Trying to remove duplicates words in a String using sed of MacOS

182 views Asked by At

I'm trying to remove duplicates words in a string using sed from MacOS using the following command:

sed -r 's/^([A-Za-z0-9_]+) \1$/\1/' <<< 'The best of of The United Kingdom'

But it only returns

The best of of United Kingdom

What I'm missing? Could you guys give me hand? Please.

4

There are 4 answers

0
dan On

You are unnecesarily anchoring the regex at the start and end of line. Remove ^ and $. Change -r to the POSIX -E and it will work on BSD/Mac sed. You also need the g flag to replace multiple repeating word patterns.

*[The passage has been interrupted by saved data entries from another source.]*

At charge 0, with the atoms of charge −1, VASP ended with these iterations and levels, in eV.

```
       N       E                     dE             d eps       ncg     rms          rms(c)
...
DAV:   3    -0.137159924114E+04    0.12320E+00   -0.92344E-01   880   0.157E+00    0.211E+00
DAV:   4    -0.137162679438E+04   -0.27553E-01   -0.38593E-01   952   0.111E+00    0.123E+00
DAV:   5    -0.137161312751E+04    0.13667E-01   -0.17710E-01   976   0.792E-01    0.537E-01
DAV:   6    -0.137161157632E+04    0.15512E-02   -0.20125E-02   944   0.256E-01    0.266E-01
DAV:   7    -0.137161150729E+04    0.69031E-04   -0.80299E-03   888   0.135E-01    0.964E-02
DAV:   8    -0.137161152645E+04   -0.19165E-04   -0.16131E-03   600   0.644E-02
   1 F= -.13716115E+04 E0= -.13716115E+04  d E =-.340124E-28

  free  energy   TOTEN  =     -1371.61152645 eV
  energy  without entropy=    -1371.61152645  energy(sigma->0) =    -1371.61152645

 k-point     1 :       0.2300    0.2700    0.3330
  band No.  band energies     occupation
    342      -1.3246      2.00000
    343      -1.2856      2.00000
    344      -1.2662      2.00000
    345      -1.2367      2.00000
    346      -1.1672      2.00000
    347      -1.0674      2.00000
    348      -0.7380      0.00000
    349       0.6265      0.00000
    350       0.7461      0.00000
    351       1.4832      0.00000
    352       1.5613      0.00000
    353       1.5919      0.00000
```

This single point took 3 min of wall time on 16 CPU cores. Its potentials at the atoms were these, and are compared with those of the old charge's relaxed cell. Its atoms are Ti 1 to 12, Br 13 to 84, Sn 85 to 87 and Pb 88 to 89.

```
       1 -62.6563       2 -62.6163       3 -62.6204       4 -62.6829       5 -62.6671
       6 -62.6029       7 -62.6365       8 -62.5900       9 -62.6729      10 -62.6049
      11 -62.5916      12 -62.6532      13 -69.9331      14 -70.1888      15 -69.9329
      16 -69.8699      17 -70.0628      18 -69.9300      19 -69.8689      20 -69.9464
      21 -69.9447      22 -69.9055      23 -69.8894      24 -69.9187      25 -69.9597
      26 -69.9352      27 -69.8903      28 -69.9242      29 -69.8924      30 -69.8695
      31 -70.2226      32 -69.8928      33 -69.9637      34 -69.8751      35 -69.9014
      36 -69.9085      37 -71.9452      38 -69.9303      39 -69.8838      40 -69.9082
      41 -69.8974      42 -69.9275      43 -69.9720      44 -69.9435      45 -69.8599
      46 -69.9625      47 -69.9465      48 -69.9565      49 -69.9473      50 -69.9521
      51 -69.8840      52 -69.9561      53 -69.8752      54 -69.9176      55 -69.9241
      56 -69.7127      57 -69.8990      58 -69.8628      59 -70.0131      60 -70.2091
      61 -69.8711      62 -69.9626      63 -70.6922      64 -69.8965      65 -69.9137
      66 -69.9734      67 -69.9231      68 -69.8873      69 -69.6265      70 -70.0579
      71 -69.9301      72 -70.0475      73 -69.9959      74 -69.8811      75 -69.8666
      76 -69.9478      77 -69.9719      78 -69.8789      79 -69.9491      80 -69.8965
      81 -69.8763      82 -69.6045      83 -69.9224      84 -69.8591      85-113.0434
      86-113.0406      87-113.0766      88-103.6974      89-103.5166
```

Here p = 0.157, and C = 0.147 V with a scatter of 0.235 V, so the correction is 0.285 − 0.3840 × (−0.843)² + 0.3840 × (0.157)² − (0.157)(0.147) − (+1)(−0.039) = +0.037 eV. Charge 0 then relaxes by (−1371.6115 + (0.037)) − (−1372.6162 + (0.000)) = 1.04 eV.

At charge −1, with the atoms of charge 0, VASP ended with these iterations and levels, in eV.

```
       N       E                     dE             d eps       ncg     rms          rms(c)
...
DAV:  16    -0.137181810160E+04   -0.32657E-02   -0.91945E-02  1976   0.233E-01    0.729E-01
DAV:  17    -0.137182215952E+04   -0.40579E-02   -0.12444E-02  1400   0.189E-01    0.461E-01
DAV:  18    -0.137182266864E+04   -0.50912E-03   -0.34431E-03  1296   0.760E-02    0.180E-01
DAV:  19    -0.137182354970E+04   -0.88106E-03   -0.15133E-03   960   0.495E-02    0.447E-02
DAV:  20    -0.137182374705E+04   -0.19734E-03   -0.33894E-04   848   0.386E-02    0.696E-02
DAV:  21    -0.137182372469E+04    0.22357E-04   -0.14793E-04   808   0.283E-02
   1 F= -.13718237E+04 E0= -.13718191E+04  d E =-.924420E-02  mag=     1.0000

  free  energy   TOTEN  =     -1371.82372469 eV
  energy  without entropy=    -1371.81448049  energy(sigma->0) =    -1371.81910259

 spin component 1
 k-point     1 :       0.2300    0.2700    0.3330
  band No.  band energies     occupation
    343      -1.1662      1.00000
    344      -1.0610      1.00000
    345      -1.0484      1.00000
    346      -1.0032      1.00000
    347      -0.8828      1.00000
    348       0.9774      0.73613
    349       0.9952      0.26387
    350       1.3790      0.00000
    351       1.4684      0.00000
    352       1.5144      0.00000
    353       1.5317      0.00000
    354       1.5500      0.00000
 spin component 2
 k-point     1 :       0.2300    0.2700    0.3330
  band No.  band energies     occupation
    342      -1.1465      1.00000
    343      -1.1338      1.00000
    344      -1.0581      1.00000
    345      -1.0379      1.00000
    346      -0.9977      1.00000
    347      -0.8770      1.00000
    348       1.2325      0.00000
    349       1.2557      0.00000
    350       1.3904      0.00000
    351       1.4888      0.00000
    352       1.5222      0.00000
    353       1.5367      0.00000
```

This single point took 8 min of wall time on 16 CPU cores. Its potentials at the atoms were these, and are compared with those of the old charge's relaxed cell. Its atoms are Ti 1 to 12, Br 13 to 84, Sn 85 to 87 and Pb 88 to 89.

```
       1 -62.7221       2 -62.7356       3 -62.5829       4 -62.6690       5 -62.6848
       6 -62.7196       7 -62.6710       8 -62.6992       9 -62.6539      10 -62.6646
      11 -62.6708      12 -62.6350      13 -70.0328      14 -70.5480      15 -69.9664
      16 -69.9945      17 -69.9155      18 -70.0013      19 -69.9504      20 -69.3220
      21 -69.9513      22 -69.9784      23 -69.9993      24 -70.0217      25 -69.9512
      26 -70.0087      27 -69.3328      28 -70.0253      29 -70.0269      30 -69.8707
      31 -70.6013      32 -70.0220      33 -69.3330      34 -69.9764      35 -69.9835
      36 -69.9857      37 -70.6018      38 -69.9634      39 -69.9850      40 -69.9345
      41 -69.9634      42 -69.9470      43 -70.0013      44 -69.9425      45 -69.9972
      46 -69.3176      47 -69.9544      48 -69.9977      49 -69.9982      50 -70.0101
      51 -69.9778      52 -69.9349      53 -69.8705      54 -69.9645      55 -69.9623
      56 -69.3168      57 -69.9333      58 -69.9555      59 -69.9659      60 -70.5330
      61 -69.9412      62 -70.0087      63 -69.3399      64 -69.9846      65 -69.9629
      66 -69.9185      67 -70.0527      68 -69.9995      69 -69.3333      70 -69.9735
      71 -69.9502      72 -70.0016      73 -70.0214      74 -69.9576      75 -69.9577
      76 -69.9480      77 -70.0031      78 -70.0029      79 -69.9850      80 -69.9239
      81 -70.0246      82 -69.3368      83 -69.9099      84 -69.9706      85-113.1382
      86-113.1190      87-113.1296      88-102.8445      89-102.8600
```

Here p = 0.000, and C = −0.173 V with a scatter of 0.232 V, so the correction is 0.000 − 0.3840 × (0.000)² + 0.3840 × (−1.000)² − (−1.000)(−0.173) − (−1)(0.000) = +0.211 eV. Charge −1 then relaxes by (−1371.8191 + (0.211)) − (−1372.1607 + (0.285)) = 0.27 eV. At these atoms the electron is spread widely enough to count as a band's, so the defect's own relaxation energy may be larger than this.

The level is the difference of the two formation energies, 7.05 − (4.66) = 2.38 eV above the valence band. No band shape: the two structures differ by up to 2.6 Å, by a rebuilding or a change of site, so absorption and emission needn't belong to one cycle. A carrier spread out at the other charge's atoms, so the marked energies may be only bounds, with no band shape.

| The carrier comes from or goes to the | Zero-phonon line (eV) | Absorption (eV) | Emission (eV) | Width at 300 K (eV) |
|---|---|---|---|---|
| conduction band | 2.70 − 2.38 = 0.32 | 0.32 + 1.04 = 1.36 ± 0.30 | 0.32 − 0.27 = 0.05 ± 0.24 or less |  |
| valence band | 2.38 | 2.38 + 0.27 = 2.65 ± 0.24 or more | 2.38 − 1.04 = 1.34 ± 0.30 |  |

For one transition that has a band shape, each charge state's energy along the straight line between the two relaxed structures, drawn as a parabola through its two calculated points. The arrow up is absorption of an electron from the valence band into the defect, and any arrow down is emission as a hole is caught. The green curve is the blue one raised by the gap.

### Limits

Only two points fix each parabola, so a large change of structure is described roughly. No transition's strength was calculated, nor the rate at which it would pass without light, so these are where bands would lie and not how bright they would be. An absorption above the gap would be hidden by the crystal's own. The error bars leave out the cell's size and the functional.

sed -E 's/([A-Za-z0-9_]+) \1/\1/g'
1
sseLtaH On

You can try this sed

$ sed 's/\([^ ]* \)\1\+/\1/' input_file
The best of The United Kingdom

Your original code had unneeded anchors ^|$. Here is a fixed version

$ sed -r 's/([A-Za-z0-9_]* )\1+/\1/' <<< 'The best of of The United Kingdom'
The best of The United Kingdom
1
Ryszard Czech On

Use

sed -E 's/[[:<:]]([[:alnum:]_]+)([[:space:]]+\1)+[[:>:]]/\1/'

EXPLANATION

--------------------------------------------------------------------------------
  [[:<:]]                  the boundary between a non-word char or
                           start of string and a word char
--------------------------------------------------------------------------------
  (                        group and capture to \1:
--------------------------------------------------------------------------------
    [[:alnum:]_]+            any character of: letters and digits,
                             '_' (1 or more times (matching the most
                             amount possible))
--------------------------------------------------------------------------------
  )                        end of \1
--------------------------------------------------------------------------------
  (                        group and capture to \2 (1 or more times
                           (matching the most amount possible)):
--------------------------------------------------------------------------------
    [[:space:]]+             any character of: whitespace characters
                             (like \s) (1 or more times (matching the
                             most amount possible))
--------------------------------------------------------------------------------
    \1                       what was matched by capture \1
--------------------------------------------------------------------------------
  )+                       end of \2
--------------------------------------------------------------------------------
  [[:>:]]                  the boundary between a word char (\w) and
                           something that is not a word char
0
Rafa_izu On

I installed gnu-sed. Problem solved.